The benefits of digital business relies more than just the adoption of technologies like cloud and mobile, according to CompTia, who says the next 12 months will be critical for organisations pursuing digital transformation strategies.
According Moheb Moses, director - Channel Dynamics, and ANZ community director at CompTIA, the company views 2016 as another year of momentum and continuation, “as incremental advancements in a number of areas make their mark on the IT industry and broader economy,”
Tim Herbert, senior VP, research and market intelligence at CompTIA, says the pressure will be on C-suite executives, “to drive the realignment of business models and workflows to ensure integration with existing technology investments, while incorporating new data analytics, social, and automation elements.”

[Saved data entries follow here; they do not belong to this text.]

Relaxed structures: CaMg5Pt6

In CaMg5Pt6, one Mg atom in 15 (site 2 of 3) was replaced by Cd or Pb. All runs used one cell of 36 atoms, in which the atoms and the lattice relaxed.

CaMg5Pt6 (started in Cmmm), relaxed in PBEsol:
{"group": "C2/m", "cell": {"a": 4.231, "b": 12.717, "c": 7.167, "beta": 90.01}, "sites": [["Ca", "2a", 0, 0, 0], ["Mg", "2c", 0, 0, 0.5], ["Mg", "4g", 0, 0.3292, 0], ["Mg", "4h", 0, 0.3337, 0.5], ["Pt", "4i", 0.0001, 0.5, 0.7355], ["Pt", "8j", 0, 0.17, 0.7409]]}

Cd substituting for Mg (site 2 of 3) in CaMg5Pt6 (Cmmm), 1 in 15, relaxed in r2SCAN:
36
Lattice="-4.2597 0 7.1857 6.3913 -6.4017 0.001 6.3913 6.4017 0.001" pbc="T T T"
Mg 8.522 -4.204 0.001
Ca 8.522 -0.001 0.001
Mg 6.395 2.205 0.005
Mg 4.257 4.205 0.01
Cd 8.522 4.235 0.001
Ca 6.397 6.392 0.003
Pt 6.393 -4.222 1.862
Pt 4.288 -2.181 1.894
Pt 8.519 -2.181 1.867
Pt 2.133 0.026 1.931
Pt 6.391 -0.004 1.905
Pt 10.652 0.001 1.91
Pt 4.258 2.177 1.868
Pt 8.524 2.154 1.899
Pt 6.369 4.221 1.902
Mg 4.267 -4.27 3.593
Mg 2.138 -2.129 3.591
Mg 6.392 -2.132 3.594
Mg 0.001 0.006 3.593
Mg 4.265 -0.003 3.596
Mg 8.519 -0.003 3.593
Mg 2.126 2.131 3.594
Mg 6.392 2.119 3.594
Mg 4.254 4.272 3.596
Pt 2.134 -4.225 5.319
Pt 0.024 -2.181 5.286
Pt 4.264 -2.181 5.322
Pt -2.131 0.026 5.255
Pt 2.131 0.001 5.279
Pt 6.392 -0.004 5.284
Pt -0.001 2.18 5.326
Pt 4.26 2.154 5.289
Pt 2.105 4.221 5.293
Mg -0.003 -4.197 7.182
Mg 2.135 -2.196 7.177
Ca -0.004 -0.009 7.184

Cd substituting for Mg (site 2 of 3) in CaMg5Pt6 (Cmmm), 1 in 15, relaxed in PBEsol:
36
Lattice="-4.226 0 7.2059 6.3406 -6.3515 0.001 6.3406 6.3515 0.001" pbc="T T T"
Mg 8.454 -4.18 0.001
Ca 8.454 -0.001 0.001
Mg 6.348 2.181 0.005
Mg 4.224 4.181 0.009
Cd 8.454 4.205 0.001
Ca 6.345 6.343 0.003
Pt 6.341 -4.192 1.861
Pt 4.249 -2.161 1.89
Pt 8.451 -2.16 1.866
Pt 2.115 0.02 1.924
Pt 6.341 -0.004 1.902
Pt 10.568 0.002 1.907
Pt 8.456 2.137 1.895
Pt 4.226 2.156 1.868
Pt 6.323 4.192 1.897
Mg 4.232 -4.237 3.605
Mg 2.121 -2.113 3.603
Mg 6.341 -2.115 3.604
Mg 0.001 0.006 3.603
Mg 4.23 -0.003 3.605
Mg 8.452 -0.003 3.604
Mg 2.109 2.114 3.602
Mg 6.341 2.104 3.604
Mg 4.221 4.238 3.605
Pt 2.116 -4.195 5.34
Pt 0.019 -2.16 5.311
Pt 4.231 -2.16 5.343
Pt -2.114 0.02 5.282
Pt 2.114 0.002 5.301
Pt 6.341 -0.004 5.307
Pt 4.226 2.137 5.313
Pt 0.001 2.16 5.347
Pt 2.093 4.191 5.318
Mg -0.006 -4.171 7.202
Mg 2.117 -2.171 7.198
Ca -0.004 -0.008 7.205

Pb substituting for Mg (site 2 of 3) in CaMg5Pt6 (Cmmm), 1 in 15, relaxed in r2SCAN:
36
Lattice="-4.2651 0 7.2564 6.3941 -6.3987 -0.0021 6.3941 6.3987 -0.0021" pbc="T T T"
Mg 8.525 -4.19 -0.003
Ca 8.525 -0.009 -0.003
Ca 12.773 0.009 -0.002
Mg 6.36 2.175 0.003
Mg 4.246 4.203 0.013
Pb 8.525 4.231 -0.003
Pt 6.403 -4.215 1.876
Pt 4.321 -2.181 1.915
Pt 8.522 -2.178 1.888
Pt 6.402 -0.006 1.923
Pt 10.649 -0.008 1.926
Pt 8.521 2.129 1.925
Pt 4.251 2.181 1.888
Pt 6.335 4.218 1.926
Pt 2.128 0.059 1.955
Mg 4.269 -4.268 3.614
Mg 2.142 -2.126 3.615
Mg 6.393 -2.13 3.625
Mg -0.001 0.008 3.627
Mg 4.264 -0.005 3.617
Mg 8.522 -0.005 3.634
Mg 2.123 2.13 3.639
Mg 6.393 2.117 3.625
Mg 4.25 4.273 3.638
Pt 0.057 -2.181 5.327
Pt 2.137 -0.008 5.325
Pt 6.384 -0.006 5.328
Pt -2.13 0.059 5.3
Pt 4.265 2.129 5.326
Pt 2.071 4.218 5.338
Pt 2.141 -4.218 5.365
Pt 4.264 -2.178 5.363
Pt -0.012 2.184 5.377
Mg 0.032 -4.223 7.25
Mg 2.146 -2.196 7.24
Ca 0.013 0.009 7.253

Pb substituting for Mg (site 2 of 3) in CaMg5Pt6 (Cmmm), 1 in 15, relaxed in PBEsol:
36
Lattice="-4.2317 0 7.2759 6.3441 -6.3488 -0.0021 6.3441 6.3488 -0.0021" pbc="T T T"
Mg 8.459 -4.167 -0.003
Ca 8.459 -0.012 -0.003
Ca 12.669 0.013 -0.003
Mg 6.313 2.149 0.002
Mg 4.214 4.177 0.009
Pb 8.459 4.208 -0.003
Pt 6.353 -4.186 1.877
Pt 4.284 -2.161 1.908
Pt 8.457 -2.158 1.889
Pt 6.353 -0.005 1.921
Pt 10.565 -0.009 1.924
Pt 2.111 0.056 1.945
Pt 8.454 2.11 1.917
Pt 4.219 2.163 1.889
Pt 6.287 4.189 1.919
Mg 4.234 -4.235 3.623
Mg 2.124 -2.11 3.619
Mg 6.343 -2.113 3.635
Mg -0.001 0.007 3.637
Mg 4.23 -0.005 3.624
Mg 8.456 -0.005 3.646
Mg 2.108 2.114 3.649
Mg 6.343 2.103 3.635
Mg 4.218 4.239 3.653
Pt 2.121 -0.009 5.346
Pt 6.333 -0.005 5.35
Pt -2.113 0.056 5.329
Pt 2.123 -4.186 5.384
Pt 0.055 -2.16 5.353
Pt 4.229 -2.158 5.381
Pt 4.232 2.11 5.354
Pt -0.012 2.163 5.395
Pt 2.058 4.188 5.365
Mg 0.028 -4.2 7.271
Mg 2.128 -2.172 7.263
Ca 0.017 0.013 7.273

Herbert says there are six business and technology trends watch in 2016, including user experience, security and analytics.

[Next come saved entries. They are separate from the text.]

Hf 8.38 1.932 22.29
Hf 1.38 7.183 22.285
Hf 4.879 7.183 22.283
Hf 8.379 7.182 22.283
Hf 3.131 4.518 23.39
Hf 6.633 4.521 23.388
Hf 10.13 4.518 23.39
Hf 3.128 9.77 23.388
Hf 6.628 9.767 23.387
Hf 10.128 9.769 23.388
O 1.377 0.564 23.762
O 4.876 0.565 23.76
O 8.378 0.565 23.765
O 1.379 3.372 23.817
O 4.883 3.374 23.814
O 8.381 3.375 23.814
O 1.38 5.813 23.758
O 4.882 5.815 23.757
O 8.379 5.817 23.761
O 1.379 8.623 23.81
O 4.879 8.623 23.811
O 8.377 8.624 23.807

A slab (Ge6Hf24Hg2O110Si24), relaxed in r2SCAN:
166
Lattice="10.5 0 0 0 10.5 0 0 0 29" pbc="T T F"
O 8.274 3.358 5.118
O 6.327 1.685 5.2
O 5.627 4.313 5.434
O 10.084 5.055 5.527
O 4.597 10.316 5.56
O 1.891 0.118 5.659
Si 6.782 3.162 5.69
O 0.167 2.249 5.833
Si 9.652 3.538 5.974
O 1.067 7.062 5.98
O 9.02 7.674 6
O 9.786 10.264 5.959
Si 5.993 0.391 6.128
O 7.184 9.766 6.062
O 3.271 8.268 6.199
O 3.303 5.57 6.275
Si 10.114 6.482 6.338
Si 3.222 9.884 6.28
Si 0.534 0.724 6.362
Si 8.67 9.215 6.49
Si 4.653 4.762 6.699
Si 2.508 6.942 6.692
O 6.888 3.154 7.318
O 4.352 3.371 7.536
O 9.363 3.619 7.558
O 5.704 0.952 7.651
O 5.41 5.811 7.665
O 3.261 10.345 7.832
O 9.987 6.098 7.93
O 0.81 0.624 7.991
Si 5.638 2.513 8.124
O 8.748 9.251 8.112
O 2.224 7.022 8.284
Si 9.175 4.836 8.596
O 6.569 7.898 8.61
Si 2.168 0.381 8.881
O 7.698 5.417 8.86
Si 6.348 6.304 8.865
Si 7.778 8.749 9.285
O 2.468 1.804 9.642
O 5.769 2.787 9.691
Si 1.815 6.76 9.809
O 1.468 5.181 9.87
O 9.649 4.095 9.956
O 7.212 10.074 10.04
O 2.24 9.759 10.077
O 8.536 7.665 10.239
O 5.668 6.159 10.322
O 0.569 7.678 10.325
Si 0.398 4.516 10.877
O 4.712 10.153 10.929
O 2.939 6.917 10.954
Si 2.488 2.27 11.218
Si 9.79 7.276 11.229
Si 5.533 2.858 11.298
Si 6.267 10.418 11.319
Si 3.169 9.995 11.404
O 1.21 3.259 11.549
O 3.92 2.961 11.551
O 6.272 1.483 11.815
O 10.203 5.748 11.753
Si 5.908 5.844 11.892
O 2.52 0.851 12.043
O 6.115 4.222 11.976
O 6.82 9.367 12.427
O 7.178 6.662 12.493
Si 3.247 7.215 12.513
O 9.329 8.126 12.537
O 3.186 8.857 12.556
O 4.653 6.44 12.747
Si 7.736 8.125 12.966
O 2.233 6.747 13.702
O 2.199 2.228 14.29
O 7.692 8.268 14.556
O 9.025 3.433 14.684
O 5.274 2.604 14.812
Hg 1.868 0.304 14.88
Ge 3.558 2.843 15.144
O 8.714 0.367 15.164
Ge 2.076 7.34 15.377
Hg 10.164 4.891 15.491
O 1.462 8.95 15.459
O 5.933 10.436 15.486
O 3.292 4.507 15.6
Ge 7.507 9.64 15.618
Ge 8.933 2.032 15.752
Ge 5.645 1.495 16.213
O 0.666 6.552 16.229
O 3.59 7.047 16.28
O 3.766 1.672 16.518
O 7.305 2.232 16.613
O 10.425 2.152 16.617
Ge 3.908 5.312 17.045
O 7.442 8.762 17.081
O 4.657 3.888 17.988
O 5.308 6.217 18.029
O 5.554 1.253 18.14
O 2.551 5.782 18.136
O 9.634 9.032 18.196
O 1.85 0.85 18.349
O 8.833 6.43 18.256
Hf 0.169 7.453 18.296
O 8.948 0.984 18.445
O 1.876 3.35 18.403
O 1.976 8.491 18.393
O 8.91 3.555 18.491
Hf 7.039 7.466 18.497
O 5.266 8.736 18.503
Hf 3.487 2.089 18.585
Hf 0.196 2.111 18.664
Hf 7.383 2.12 18.761
Hf 3.68 7.509 18.784
O 0.332 5.953 19.73
Hf 8.973 4.985 19.822
Hf 1.972 4.726 19.883
Hf 5.348 4.803 19.875
Hf 1.849 9.974 19.877
Hf 9.044 9.986 19.851
Hf 5.437 10.12 19.922
O 3.726 0.667 20.008
O 7.063 5.895 19.956
O 7.166 0.635 20.135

Companies go on the offensive with security
According to Herbert, the mindset around security has been shifting in recent years due to a number of factors, such as the adoption of new technology models and the reliance on digital data.

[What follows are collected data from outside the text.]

B 3.793 2.163 7.378
B 18.702 2.163 7.392
N 3.769 3.61 7.432
N 18.726 3.61 7.45
N 5.005 5.774 7.358
N 17.49 5.774 7.38
N 3.749 7.928 7.441
N 16.244 7.941 7.363
B -4.997 8.655 7.406
B 4.997 8.655 7.386
B 14.996 8.667 7.357
N -4.997 10.099 7.396
N -2.496 10.087 7.419
N 0.001 10.084 7.431
N 2.497 10.087 7.403
N 4.998 10.099 7.371
N 7.501 10.11 7.371
N 9.999 10.116 7.397
N 12.496 10.115 7.407
N 14.995 10.11 7.395
B -6.247 10.828 7.393
B -3.745 10.814 7.382
B -1.247 10.808 7.386
B 1.248 10.808 7.376
B 3.746 10.814 7.357
B 6.248 10.828 7.364
B 8.75 10.841 7.404
B 11.248 10.846 7.438
B 13.746 10.841 7.424
N -6.247 12.269 7.382
N 8.75 12.283 7.442
B -7.498 13.002 7.423
B 7.499 13.002 7.395
N -7.494 14.44 7.418
N 7.496 14.44 7.394
B -7.487 17.318 7.393
B 7.488 17.319 7.389
N -7.451 18.754 7.354
N 7.452 18.754 7.357
B 3.749 6.481 7.457
B 18.747 6.481 7.474
N -3.748 7.928 7.456
N 1.248 7.913 7.546
B -2.494 8.641 7.48
B 0.001 8.637 7.518
B 2.496 8.64 7.467
N 11.248 12.286 7.506
N 13.746 12.282 7.465
B 10 13.021 7.512
B 12.496 13.02 7.524
B -8.745 15.181 7.525
B 8.746 15.181 7.511
N 2.593 1.443 7.607
N 19.902 1.443 7.617
B 2.51 4.305 7.629
B 19.986 4.305 7.643
N -2.504 5.756 7.587
N 2.505 5.756 7.573
B -1.246 6.461 7.633
B 1.247 6.461 7.626
N -1.247 7.913 7.552
N 9.999 14.459 7.585
N 12.497 14.459 7.595
N -8.734 16.613 7.561
N 8.735 16.613 7.555
B -8.688 19.46 7.649
N 0.001 5.727 7.726
B 11.248 15.211 7.675
B 8.688 19.46 7.655
N 11.247 16.643 7.828
B -9.975 17.386 7.811
B 9.975 17.385 7.81
N -1.286 3.574 7.905
N 1.288 3.574 7.898
B 0.001 4.267 7.882
N -9.871 18.785 7.977
N 9.871 18.784 7.981
B 1.428 2.125 8.071
B 21.069 2.125 8.077
Sb 0.003 0.712 9.04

“This year, ongoing security breaches across a wide range of industries and companies will add a proactive element to the security approach,” he says.
Herbert says companies will increase activities such as penetration testing, external audits, and end user evaluations that lead to investments in new security training platforms.
“As metrics are developed around these areas, companies will also begin to publicly disclose the results of their tactics,” he explains.
“As the security balance shifts further away from prevention and more towards detection, active measures will be needed to keep ahead of the curve.”
User experience drives technology initiatives
As technology becomes increasingly important to all facets of business, efforts will intensify to provide better end-to-end user experiences, Herbert says.
“Some of these efforts will be ‘pushed,’ where technology providers or employers want to encourage or influence certain user behaviours,” he explains.
“Other initiatives may result from ‘pull’; users accustomed to user-friendly consumer applications will exert influence over corporate IT to replicate those same experiences.”
Herbert says these efforts will need to go well beyond user interfaces. Technology providers and organisations will have to factor in elements such as mobile, cloud, data and social.
Digital business encompasses more than IT
According to Herbert, the notion of elevating technology discussions to C-suite and boardroom levels of importance has been percolating for some time.
“As with many aspects of innovation, however, advances on this front occur in fits and starts, often taking longer than expected,” he says.
“With technology-driven business transformation now mission critical for so many organisations, expect greater numbers of CEOs and boardrooms to embrace their role of ensuring these strategies become part of the business.”
Realising maximum benefits from these transformational opportunities requires efforts that go well beyond the IT department, Herbert adds.
Cloud is the new electricity
Cloud computing has been a dominant force in the IT industry, thanks to the way it has transformed IT operations and technology strategies, Herbert says.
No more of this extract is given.